- [Instructions for the task]
Work through the records that follow and return each line containing the word "energy".

━━ Provided material ━━

Mg2Mn2Nb2O9 (P-3c1)

The starting structure is that of Mn2Zn2Nb2O9 (P3c1), with Zn replaced by Mg.

VASP relaxed the atoms and the lattice in PBE+U, with PBE PAW potentials (O, Mg, Mn_pv, Nb_pv), a 520 eV cutoff, Gaussian smearing of 0.05 eV, U = 3.9 eV on Mn d and 5×5×2 k-points along the computed cell's own vectors. r2SCAN was run once at that geometry, with no U, from the same starting spins. The spins are collinear and spin–orbit coupling is left out, so no moment has an orbital part. An atom's moment is the part within a sphere round it, so the atoms' moments needn't add up to the cell's. In a test, such moments on V to Ni lay typically 0.2 to 0.4 μB from measured ordered moments. In a test, a search of spin orders like the one below ended with antiparallel spins for three in four known antiferromagnets, and with parallel ones for seven in eight ferromagnets.

Computing times, on virtual CPUs of a shared server
Method | k-points | Work | Runs | Total CPU time
PBE+U (VASP) | 5×5×2 | 1 cell of 30 atoms, relaxed | 6 | 2.6 h
r2SCAN (VASP) | 5×5×2 | 1 cell of 30 atoms, fixed geometry | 1 | 41 min
A total includes any relaxation, mostly from another method's geometry, and further runs for band edges, spin states, other properties or references, whose cells and meshes can differ.

The PBE+U formation energy is against the pure elements, each relaxed by the same method but with no U on Mn. It includes the fitted corrections of Wang et al. (2021) that the Materials Project uses: −0.687 eV for each O and −1.668 eV for each Mn. In a test on known compounds, such values lay typically 0.05 eV per atom from measured enthalpies, and over 0.18 in one case of ten. It doesn't show whether the crystal is stable against other compounds.

The crystal is trigonal (P-3c1). Its 30-atom cell in JSON:
{"lattice_angstrom": [[5.2883, 0.0, 0.0], [-2.6441, 4.5798, 0.0], [0.0, 0.0, 14.4669]], "species": ["O", "O", "O", "O", "O", "O", "O", "O", "O", "O", "O", "O", "O", "O", "O", "O", "O", "O", "Mg", "Mg", "Mg", "Mg", "Mn", "Mn", "Mn", "Mn", "Nb", "Nb", "Nb", "Nb"], "fractional": [[0.6897, 0.6543, 0.5909], [0.0, 0.7095, 0.753], [0.6543, 0.9646, 0.4152], [0.3103, 0.3457, 0.4152], [0.9646, 0.3103, 0.5909], [0.7095, 0.7095, 0.253], [0.0354, 0.3457, 0.9152], [0.3457, 0.0354, 0.5909], [0.3457, 0.3103, 0.0909], [0.0354, 0.6897, 0.4152], [0.6543, 0.6897, 0.9152], [0.6897, 0.0354, 0.0909], [0.7095, 0.0, 0.753], [0.2905, 0.2905, 0.753], [0.2905, 0.0, 0.253], [0.9646, 0.6543, 0.0909], [0.0, 0.2905, 0.253], [0.3103, 0.9646, 0.9152], [0.6667, 0.3333, 0.6955], [0.3333, 0.6667, 0.3105], [0.3333, 0.6667, 0.8105], [0.6667, 0.3333, 0.1955], [0.3333, 0.6667, 0.0228], [0.3333, 0.6667, 0.5228], [0.6667, 0.3333, 0.9833], [0.6667, 0.3333, 0.4833], [0.0, 0.0, 0.648], [0.0, 0.0, 0.148], [0.0, 0.0, 0.8581], [0.0, 0.0, 0.3581]]}

Spin moments in μB, in the same order of atoms:
PBE+U: 0.00 0.00 0.00 0.00 0.00 0.00 0.00 0.00 0.00 0.00 0.00 0.00 0.00 0.00 0.00 0.00 0.00 0.00 0.00 0.00 0.00 0.00 4.59 4.59 −4.59 −4.59 0.01 0.01 −0.01 −0.01
r2SCAN: 0.00 0.00 0.00 0.00 0.00 0.00 0.00 0.00 0.00 0.00 0.00 0.00 0.00 0.00 0.00 0.00 0.00 0.00 0.00 0.00 0.00 0.00 4.49 4.49 −4.49 −4.49 0.01 0.01 −0.01 −0.01

Property | Method and value
Net spin moment of the 30-atom cell | PBE+U gives 0.00 μB, r2SCAN gives 0.00 μB
Formation energy | PBE+U gives −2.831 eV/atom
Volume | PBE+U gives 11.68 Å³ per atom

In PBE+U the state given has antiparallel spins that cancel, and a gap at the computed k-points. Its spins started with sizes of 5 μB on Mn. The crystal was first relaxed from a start with parallel spins, and two other patterns of signs were then tried at that geometry. The lower lay 33 meV per atom of Mn below the first state, so it was relaxed in its turn and is the one given. The first had parallel spins, with a net moment of 20.00 μB for this cell. An order that wasn't tried may lie lower. The relaxation kept the symmetry of the atoms and their starting spins. Any distortions of under 0.02 Å were then averaged out. The crystal started in the space group P3c1 and ended in P-3c1. That change may belong to this one state at 0 K, and need not be seen in a sample.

Computed properties of PbSi4C5 (Cm)

PbSi4C5 was modelled from SnSi4C5 (Cm; itself made from SiC by substitution) by replacing Sn by Pb.

Method
VASP relaxed the cell in r2SCAN, with PBE PAW potentials (C, Si, Pb_d), a 520 eV cutoff, Gaussian smearing of 0.02 eV. That geometry also served for the hybrid HSE06@PBE (GPAW). A copy was also relaxed with PBEsol (VASP).

Computing times, on virtual CPUs of a shared Intel Xeon server
Method | k-points | One run
r2SCAN (VASP) | 8×8×8 | not given
r2SCAN (GPAW) | 8×8×8 | 5.6 min on 8 CPUs
PBEsol (VASP) | 8×8×8 | not given
TPSS (VASP) | 8×8×8 | not given
HSE06@PBE (GPAW) | 5×5×5 | 11 min on 6 CPUs
One run is the wall time to compute the 10-atom cell from scratch, at fixed geometry with those k-points, plus any analysis of its bands, orbitals and charges, which differs between methods.

Spin-orbit coupling is left out of the properties listed below, though the crystal holds Pb. The formation energy's elemental references include diamond-cubic C.

Structure
Monoclinic, Cm (No. 8), with a = 10.621 Å, b = 3.189 Å, c = 7.864 Å, β = 119.4°
C 2a (0.0063, 0, 0.994), 2a (0.5916, 0, 0.359), 2a (0.2294, 0, 0.848), 2a (0.8056, 0, 0.210), 2a (0.3696, 0, 0.593)
Si 2a (0.7904, 0, 0.442), 2a (0.4058, 0, 0.856), 2a (0.9948, 0, 0.231), 2a (0.2080, 0, 0.067)
Pb 2a (0.5985, 0, 0.649)

Stability
At 0 K, the machine-learned potential PET-OMat-S finds no imaginary vibration in a supercell of 80 atoms. In r2SCAN it is unstable against its elements.

Properties
Property | r2SCAN | HSE06@PBE | PBEsol
Band gap (eV) | 1.17 | 1.63 | 0.79
Formation energy (eV/atom) | 0.076 | n/a | 0.153
Volume per atom (Å³) | 11.60 | n/a | 11.58
Harmonic-mean electron mass (m_e) | 0.306 | n/a | 0.305
Harmonic-mean hole mass (m_e) | 0.61 | n/a | 0.61

In r2SCAN the gap is indirect; the valence edge is mainly C p. The tight-binding model GFN1-xTB disagrees on the harmonic-mean hole mass, giving 1.27 m_e.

━━━

- [Response]
The PBE+U formation energy is against the pure elements, each relaxed by the same method but with no U on Mn. It includes the fitted corrections of Wang et al. (2021) that the Materials Project uses: −0.687 eV for each O and −1.668 eV for each Mn. In a test on known compounds, such values lay typically 0.05 eV per atom from measured enthalpies, and over 0.18 in one case of ten. It doesn't show whether the crystal is stable against other compounds.
Formation energy | PBE+U gives −2.831 eV/atom
Spin-orbit coupling is left out of the properties listed below, though the crystal holds Pb. The formation energy's elemental references include diamond-cubic C.
Formation energy (eV/atom) | 0.076 | n/a | 0.153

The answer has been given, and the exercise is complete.